Get lost so you can find your way home.

I say that a lot to myself. Especially since as of this writing I'm in my 20's, when I am nothing but pure potential with a couple of life skills to get me by and pay rent. This phrase originally came about not as a phrase, but a title. I made the decision that one day if I had an interesting enough life, that would be the title of my autobiography. And then, it wasn't for an autobiography. It was for a memoir of my transcendental and spiritual travels in my life and how my big, grand bundle of adventures was a metaphor to live the most fulfilling life regardless of scale. And while the idea of a memoir/autobiography, like so many of my ideas, showed up, had its time in the spotlight, and then disappeared unceremoniously, the title stayed in my head. And then the title over time sprouted into a philosophy.

When I say "Get lost so you can find your way home", I'm shortening a philosophy that says in order to develop a more positive and appreciative outlook on your life and yourself, you have to experience uncharted waters and discover the world over and over again since I believe there are simply too many perspectives to see the world through to just be sufficient with your own.

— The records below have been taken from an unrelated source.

Relaxed structures: GeO2

Films of GeO2 with (0001) faces were cut to different thicknesses. Each has the bulk's composition, and bare surfaces. The in-plane lattice was held at the bulk's, and all atoms relaxed.

GeO2 (P3121), relaxed in PBEsol+SOC (our DFT code):
{"group": "P3_121", "cell": {"a": 4.99, "c": 5.691}, "sites": [["Ge", "3a", 0, 0.5489, "2/3"], ["O", "6c", 0.0894, 0.3942, 0.9124]]}

The (0001) surface of GeO2 (P3121), 5.7 Å film, relaxed in PBEsol (GPAW) (doubtful):
9
Lattice="4.9791 0 0 -2.4896 4.312 0 0 0 17.7926" pbc="T T F"
O 1.376 2.933 6.486
Ge 0.677 4.128 7.396
O 3.769 1.461 7.525
O -0.852 4.145 8.369
Ge -1.474 2.553 8.896
O 1.816 2.81 9.424
O -0.66 1.778 10.267
Ge 1.066 1.477 10.397
O 1.751 0.275 11.306

The (0001) surface of GeO2 (P3121), 5.7 Å film, relaxed in PBEsol+SOC (our DFT code):
9
Lattice="4.9896 0 0 -2.4948 4.3212 0 0 0 17.7926" pbc="T T F"
O 1.337 2.958 6.48
Ge 0.655 4.134 7.382
O 3.739 1.44 7.544
O -0.852 4.115 8.36
Ge -1.467 2.541 8.896
O 1.852 2.795 9.433
O -0.622 1.803 10.249
Ge 1.082 1.499 10.41
O 1.76 0.321 11.312

The (0001) surface of GeO2 (P3121), 9.5 Å film, relaxed in PBEsol+SOC (our DFT code):
15
Lattice="4.9896 0 0 -2.4948 4.3212 0 0 0 21.5873" pbc="T T F"
O 1.093 2.713 7.247
O 3.556 1.426 7.317
O -1.494 4.233 7.584
Ge 0.178 1.403 7.962
Ge 2.662 2.763 8.011
O -0.011 1.64 9.699
O 2.575 2.671 9.767
Ge 1.251 2.166 10.794
O 1.025 3.565 11.82
O 1.426 0.81 11.888
Ge 1.126 0.856 13.626
Ge 1.062 3.687 13.576
O 4.412 0.823 14.004
O 1.803 2.303 14.34
O -0.543 3.793 14.271

The (0001) surface of GeO2 (P3121), 13.3 Å film, relaxed in PBEsol (GPAW) (doubtful):
21
Lattice="4.9791 0 0 -2.4896 4.312 0 0 0 25.3821" pbc="T T F"
O -0.17 2.913 7.297
O 2.319 1.548 7.409
O 4.781 0.107 7.493
Ge 3.953 1.563 8.047
Ge 1.446 2.965 7.99
O 3.871 1.69 9.827
O 1.41 2.99 9.764
Ge 0.359 1.999 10.78
O 0.926 0.374 11.21
O 0.277 2.866 12.322
Ge 1.814 0 12.691
O 2.766 1.446 13.06
O -1.563 3.938 14.172
Ge 2.848 2.313 14.602
O 3.9 1.322 15.618
O 1.381 2.622 15.555
Ge 1.464 2.749 17.335
Ge 3.936 1.347 17.392
O 2.291 4.205 17.889
O -0.17 2.764 17.973
O 2.32 1.399 18.085

The (0001) surface of GeO2 (P3121), 13.3 Å film, relaxed in PBEsol+SOC (our DFT code):
21
Lattice="4.9896 0 0 -2.4948 4.3212 0 0 0 25.3821" pbc="T T F"
O -0.142 2.903 7.33
O 2.351 1.594 7.434
O 4.767 0.114 7.531
Ge 1.459 2.978 8.019
Ge 3.97 1.577 8.063
O 3.898 1.704 9.829
O 1.414 2.975 9.778
Ge 0.354 2.013 10.788
O 0.909 0.406 11.235
O 0.245 2.895 12.301
Ge 1.795 0 12.691
O 2.739 1.427 13.081
O -1.585 3.916 14.147
Ge 2.848 2.308 14.594
O 3.908 1.347 15.604
O 1.403 2.617 15.553
Ge 1.476 2.744 17.319
Ge 3.954 1.343 17.363
O -0.144 2.728 17.949
O 2.272 4.207 17.852
O 2.353 1.418 18.052

The (0001) surface of GeO2 (P3121), 17.1 Å film, relaxed in PBEsol (GPAW) (doubtful):
27
Lattice="4.9791 0 0 -2.4896 4.312 0 0 0 29.1768" pbc="T T F"
O 0.425 3.561 7.285
O 2.912 2.193 7.399
O 0.394 0.752 7.46
Ge -0.429 2.206 8.025
Ge 2.043 3.614 7.976
O -0.498 2.313 9.807
O 2.01 3.648 9.751
Ge 0.971 2.628 10.753
O 1.62 1.028 11.155
O 0.842 3.452 12.313
Ge 2.396 0.596 12.685
O 3.445 1.928 13.184
O 1.308 0.279 14.047
Ge -1.729 2.994 14.588
O 1.594 3.318 15.13
O -0.903 2.292 15.993
Ge 0.776 2.535 16.492
O 1.569 0.996 16.864
O 0.789 3.423 18.022
Ge 2.218 0.473 18.424
O 0.815 0.083 19.425
O 3.225 1.587 19.37
Ge 0.828 0.038 21.2
Ge 3.283 1.474 21.151
O 4.131 0.034 21.717
O -0.865 2.887 21.778
O 1.682 1.412 21.891

The (0001) surface of GeO2 (P3121), 17.1 Å film, relaxed in PBEsol+SOC (our DFT code):
27
Lattice="4.9896 0 0 -2.4948 4.3212 0 0 0 29.1768" pbc="T T F"
O 0.452 3.538 7.329
O 2.942 2.226 7.441
O 0.369 0.748 7.509
Ge 2.054 3.618 8.017
Ge -0.422 2.208 8.057
O -0.48 2.321 9.824
O 2.01 3.633 9.777
Ge 0.966 2.64 10.775
O 1.608 1.06 11.193
O 0.813 3.479 12.307
Ge 2.386 0.6 12.695
O 3.425 1.913 13.21
O 1.307 0.25 14.035
Ge -1.728 2.993 14.588
O 1.625 3.314 15.141
O -0.874 2.312 15.967
Ge 0.783 2.554 16.482
O 1.57 1.035 16.87
O 0.773 3.459 17.984
Ge 2.22 0.483 18.402
O 0.838 0.076 19.4
O 3.22 1.576 19.353
Ge 3.288 1.47 21.12
Ge 0.83 0.03 21.16
O 4.157 0.055 21.668
O -0.904 2.886 21.735
O 1.7 1.377 21.848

By seeing what makes people tick, how the world ticks, or how you tick when you're out of your element, you learn to grow and love in ways that you wouldn't be able to understand or realize simply because you never got the experience to. And when I mean uncharted waters, I mean that sometimes, sometimes,  it's important to follow a previously built path. It's important to do what others have done before you like go to school, train for something so you're less likely to create risky mistakes, or get a day job to pay the bills and keep you afloat. But it's just as important to find new paths and your own way to do things. In your 20's, that's a typically daunting idea because, you're in your 20's. You're in that weird limbo between kid and adult and you don't know what your own way to do things and what your own path looks like. But if you let it, your life can be a constantly beautiful exploration of that, in your 20's especially but also even older than that. This philosophy of life has no expiration date. Well... I guess death is a pretty evident expiration date.

And when you come back from your adventures or journeys and reunite with loved ones or walk through the door of your home, my god. I never thought my love and gratitude for those things would be so plentiful, yet continue to grow at the same time. Not to mention picking up a new kind of level for self-love. Often, when I capitalize on this philosophy I find myself having a new kind of self-respect and self-esteem. As someone who grew up programmed to not ask for help, was very risk-adverse, and had a scarcity/victim mindset, I can't help but find a new kind of joy in the fact that after an epoch or a new experience, I think to myself "I was lost. I didn't think I could do it. But somehow, through my own innovation and mistakes, I made it home. And boy, do I have a story for you."